The ready scribe lists first the men of the priestly line. These priestly sons, in repentance and obedience to the law, complete their reconciliation with God in a way specific to the priesthood: they sacrifice a ram to atone for their guilt. Had this sin continued, the service of the priesthood by these men would have been rendered empty worship to God.

The rest of the men who returned to God are recorded in Ezra 10:20-43.

Readers of Ezra 10 sometimes come away with the wrong impression of God’s command to separate from these godless women. They misrepresent this account to mean that a Christian is free to divorce a spouse who isn’t a Christian. Our situation is very different from the necessary tribal cleansing of the Israelites. First, we Christians, under the law of Christ, are at liberty to marry from any nation. Furthermore, the principle of returning to a previous commitment with God should not be misconstrued to mean a sister in Christ can divorce an unbeliever simply because he is an unbeliever. I Corinthians 7 tells us that the marriage union to an unbeliever is a sanctified union, just like the union of two Christians. God recognizes this marriage; it is valid and it is sacred in His eyes. It’s true there are many dangers and little support in a marriage where one is trying to live for God and her spouse isn’t. A sister in Christ married to an unbelieving husband will likely be battling temptation to a greater degree; yet, she is still capable of keeping her covenant with Christ. The Israelite man of Ezra’s time, on the other hand, could not keep his covenant with God and remain in that law-breaking marriage.

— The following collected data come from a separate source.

DFT-LDA run on CaTi₄S₈ [R-3m, rhombohedral], [11-20] axis strained uniaxially by +2% finished: electronic DOS in a window of about ±0.4 eV centered on the Fermi energy = 0.480 states/eV per atom
rev-vdW-DF2 run on ZrMoS4 [P3m1] finished: electronic DOS in a window of about ±0.4 eV centered on the Fermi energy = 0.376 states/eV per atom
GGA-PBEsol run on Pb₂SnNb₃O₉ [P-3m1, trigonal], [11-20] axis strained uniaxially by +1% finished: electronic DOS in a window of about ±0.4 eV centered on the Fermi energy = 0.355 states/eV per atom, E(ε) − E(0) = 0.185 meV atom⁻¹, σ_uniaxial (tensile > 0) = 0.615 GPa
GGA-PBE run on Hf6TaC7 [R-3m] finished: electronic DOS in a window of about ±0.4 eV centered on the Fermi energy = 0.190 states/eV per atom
GGA-PBEsol run on Nb3TaO8 [C222], at 8 GPa (remark: doubtful: the average over energy may be far from the value at the Fermi level itself, and can even change the other way) finished: electronic DOS in a window of about ±0.4 eV centered on the Fermi energy = 0.195 states/eV per atom
r²SCAN run on Sr₃Nb₂S₇ [C2/m, monoclinic], under 1 GPa finished: electronic DOS in a window of about ±0.4 eV centered on the Fermi energy = 0.263 states/eV per atom
r²SCAN run on VW₃Si₈ [Immm, orthorhombic] (remark: doubtful: the average over energy may be far from the value at the Fermi level itself, and can even change the other way) finished: electronic DOS in a window of about ±0.4 eV centered on the Fermi energy = 0.233 states/eV per atom
DFT-LDA run on MoTa₃Co₈ [P3m1, trigonal] finished: electronic DOS in a window of about ±0.4 eV centered on the Fermi energy = 1.435 states/eV per atom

Simulation summary

| formula | space group | case | experimental value | theory | remark | result |
|---|---|---|---|---|---|---|
| BaCoO3(100) slab | Cmcm | 8.5-Å-thick slab | - | HISS | doubtful | electron affinity 4.7 eV |
| ScHfMn4 | F-43m | vanadium incorporated on the manganese sublattice, site fraction 1/16 | - | PBEsol | - | lattice constant a 6.882 Å; mean dopant-site bond length (CN = 6) 2.445 Å; lattice volume change on a per-atom basis 0.911 % |
| MgNi2As(010) slab | Cmcm | 4.8-Å-thick slab | - | r2SCAN | - | surface energy 1.2 J/m^2 |
| SrIr2In2(100) slab | I4/mmm | 4.5-Å-thick slab | - | HSE06 | - | computed E_gap 0.0 eV |
| InO | I4/mmm | lead incorporated on the indium sublattice (Pb_In), with 10% lead | - | Hartree-Fock | - | net spin magnetisation per cell 1 μ_B; highest spin magnetic moment among all atomic sites 0.157 μ_B |
| HfSnS3Se(110) slab | Imm2 | 10.4-Å-thick slab | - | HSE12s | - | ionization potential 6.7 eV |
| Sr2Rh3CuGa4 | P-4m2 | neutral hydrogen interstitial (H_i), supercell size: 30 atoms, reference: pure elements | - | PBEsol | - | formation energy E_f 0.0 eV |
| Rh2ZnGe(110) slab | Fm-3m | 10.6-Å-thick slab | - | r2SCAN+D3(BJ)-ATM | - | E_vac − E_F 4.9 eV |
| W3MoS8 | P-6m2 | neutral sulfur-on-molybdenum antisite (S_Mo), supercell of 48 atoms | Mo0.25W0.75S2 (alloy, P63/mmc): band gap = 2.27 eV (1 layer, 300 K, scanning tunnelling spectroscopy) | HSE06+D3(BJ) | - | computed maximum gap around the Fermi energy 0.563 eV; computed energy gap between occupied and unoccupied states 0.357 eV |
| RbGeF2Cl | P2_1/m | - | - | optB88-vdW | doubtful | reciprocal of the direction-averaged inverse hole effective mass 1.317 m_e |
| Ta2WMo2 | Fmm2 | neutral vacancy on the molybdenum sublattice (V_Mo) (8-fold site), supercell size: 35 atoms, reference: pure elements | - | PET-OMat-S (machine-learned potential) | - | formation energy E_f 3.7 eV |
| Heusler ScPd2Al | Fm-3m | (110) surface, 6.7 Å film | - | r2SCAN+SOC | - | E_vac − E_F 4.1 eV |
| BaCaRh6Ge4 | P6/mmm | - | - | PET-OMAD-S (machine-learned potential) | doubtful: the cell and its end members may not have kept one structure | energy relative to the composition-weighted average of BaRh3Ge2 and CaRh3Ge2 in their P6/mmm forms 8.310 meV/atom |
| cubic antiperovskite PdCu3N | - | platinum incorporated on the palladium sublattice (Pt_Pd), site fraction 1/8 | - | LDA | doubtful: it includes the strain energy of another functional's geometry | ΔE_sub 0.4 eV |
| BaRh2Zn | R-3m | silver incorporated on the rhodium sublattice (Ag_Rh), with 12.5% silver | - | r2SCAN+SOC | - | DOS within ~0.4 eV of E_F 0.540 states/eV per atom |
| KO3Br(11-20) slab | R3m | 5.9-Å-thick slab | - | PET-MAD-S 1.6+D3(BJ) (machine-learned potential) | - | surface energy 0.3 J/m^2 |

Concluding his account of his return to Jerusalem and that of the first expedition, Ezra writes one last statement.

 All these had married foreign women, and some of the women had even borne children. – Ezra 10:44ESV

This statement holds more than the trauma of divorce. It speaks of broken families and the suffering of children with no choice but to be separated from their fathers.

Dear sister, I mourn every time I read about this terrible sin and its disastrous effects. Sometimes, when we look at the consequences of sin in someone’s life, we tend to want to label the struggle and the sorrow we see as the sin itself. But it isn’t. Sin is a vicious weed that grows in all directions and strangles goodness. It brings great sorrow far past its time. As the daughters of a just, long-suffering Father, we should do our best to stand behind and support the removal of sin from the heart and life in all of its slow, painful, and disastrous-seeming phases. It takes time to separate oneself from sin and its far-reaching consequences. Yes, there will be a time of great grief, but that will not be the end of the story. It will be the beginning of a renewed life.

This is the last post of the Returning Home series.